Trevor Manuel.   Picture: SUPPLIED
Trevor Manuel. Picture: SUPPLIED

Former finance minister Trevor Manuel has confirmed that the prosecution has subpoenaed him to testify in the trial of former South African Revenue Service (SARS) employees accused of spying on the Scorpions.

In a statement issued through his lawyers on Thursday‚ Manuel confirmed media speculation that he was one of the witnesses in the case against Ivan Pillay‚ Johann van Loggerenberg and Andries Janse van Rensburg.

The trio are charged with illegal interception of communications and corruption over the alleged installation of cameras at the offices of the National Prosecution Authority (NPA)‚ dubbed Project Sunday Evenings.

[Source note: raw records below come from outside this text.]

Relaxed structures from a DFT study of Mg on Hf's site in HfO2 (P42/nmc)

They can include metastable forms and reference structures, such as a clean host or a free molecule. Learned potentials proposed many of the starting structures, and made any amorphous part.

A periodic cell (Hf47MgO96, charge +2), relaxed in r2SCAN:
144
Lattice="0 -7.1528 10.4038 7.1528 -10.7293 0 7.1528 10.7293 0" pbc="T T T"
O 8.088 -6.162 0.204
O 8.099 -2.639 0.2
O 8.082 4.421 0.246
O 8.124 7.834 0.193
O 4.704 -6.313 0.333
O 4.493 -2.635 0.29
O 11.755 -2.626 0.27
O 4.345 0.855 0.271
O 8.123 0.909 0.251
O 11.779 0.871 0.306
O 4.425 4.421 0.301
O 1.062 0.89 0.372
Hf 0.992 -1.026 1.07
Hf 8.019 -7.95 1.174
Hf 4.494 -4.458 1.248
Hf 11.563 -4.449 1.161
Hf 8.025 -4.405 1.273
Hf 7.966 -0.873 1.262
Hf 11.456 -0.877 1.285
Hf 8.001 2.662 1.323
Hf 11.662 2.666 1.342
Hf 4.387 -0.862 1.375
Hf 4.33 2.626 1.368
Hf 7.878 6.136 1.356
O 2.647 -4.517 2.256
O 6.276 -4.494 2.307
O 9.841 -4.465 2.26
O 13.384 -1.143 2.297
O 6.215 -0.99 2.308
O 9.739 -0.874 2.302
O 9.83 2.605 2.305
O 6.21 2.705 2.292
O 6.081 6.028 2.318
O 9.635 -8.264 2.367
O 6.35 -8.22 2.371
O 2.601 -1.048 2.408
O 7.186 -10.804 2.64
O 8.015 -6.25 2.812
O 0.731 -2.923 2.771
O 8.056 -2.714 2.826
O 4.476 0.852 2.823
O 7.963 0.887 2.848
O 4.486 -6.349 2.9
O 4.464 -2.821 2.87
O 11.609 -2.64 2.858
O 11.601 0.775 2.904
O 4.327 4.215 2.94
O 8.034 4.434 2.892
Hf 2.55 -2.878 3.636
Hf 6.269 -2.646 3.833
Hf 2.678 -6.303 3.925
Hf 9.727 -6.269 3.9
Hf 6.263 -6.194 3.909
Hf 9.822 -2.723 3.881
Hf 6.177 0.915 3.887
Hf 9.745 0.889 3.869
Hf 6.154 4.432 3.859
Hf 13.349 -2.706 3.954
Mg 2.859 1.161 3.976
Hf 6.089 -9.755 4.086
O 2.797 -4.458 4.899
O 9.835 -4.505 4.902
O 6.251 -4.42 4.914
O 9.923 -0.916 4.887
O 6.353 -0.848 4.91
O 6.33 2.665 4.916
O 9.938 2.653 4.898
O 6.431 6.243 4.89
O 6.165 -11.657 4.968
O 6.29 -7.994 4.975
O 9.84 -7.907 5.053
O 3.592 -1.766 5.136
O 8.114 -9.898 5.263
O 8.106 -2.67 5.438
O 1.007 -2.543 5.353
O 4.544 -9.821 5.535
O 4.497 -6.261 5.488
O 7.977 -6.223 5.462
O 11.785 -6.217 5.495
O 11.644 -2.756 5.464
O 4.723 -2.649 5.497
O 4.453 0.93 5.463
O 8.182 0.92 5.47
O 8.218 4.488 5.528
Hf 8.08 -8.072 6.417
Hf 0.9 -4.422 6.447
Hf 8.071 -0.875 6.427
Hf 7.915 -11.59 6.537
Hf 4.454 -8.031 6.545
Hf 11.605 -8 6.48
Hf 4.432 -4.564 6.523
Hf 11.632 -4.489 6.547
Hf 8.025 -4.44 6.489
Hf 11.589 -0.956 6.463
Hf 8.055 2.696 6.528
Hf 4.555 -0.723 6.669
O 9.783 -11.357 7.341
O 6.177 -11.567 7.55
O 2.692 -7.87 7.528
O 6.259 -7.939 7.522
O 6.226 -4.386 7.507
O 9.829 -4.44 7.506
O 13.439 -4.354 7.485
O 2.681 -4.311 7.505
O 9.816 -0.848 7.504
O 6.248 2.761 7.503
O 9.831 -8.051 7.554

Manuel said: “I confirm that I had, indeed, provided the prosecution with a statement last year‚ under compunction of a subpoena issued in terms of Section 205 of the Criminal Procedure Act. The prosecutor indicated at the time that I am a witness‚ and that I am not regarded as a suspect.

“I confirm that if I am required to testify‚ I shall comply with my civic duty to do so. I am advised that as a potential state witness I should not comment on the merits of the charges against the accused‚ and in the circumstances I shall refrain from doing so. I am, in any event, not privy to the indictment.

“However‚ the fact that I am listed as one of the witnesses who may be called to testify for the prosecution should not‚ in the circumstances‚ be interpreted as an endorsement by me of the charges‚ or of the process adopted by the state in this matter.”

The SARS trio allegedly spied on the now defunct investigations unit‚ the Scorpions‚ and the prosecution’s offices in Silverton during the fraud trial of late former police commissioner Jackie Selebi in 2007.

It has been reported that former prosecutions head Menzi Simelane‚ former prosecutor Gerrie Nel and Manuel‚ among others‚ were on the list of possible state witnesses.

The three former SARS men appeared in Pretoria Magistrate’s Court this week. The allegations about the bugging of the prosecution’s offices emanated from a KPMG report, which the audit firm has since, in part, retracted.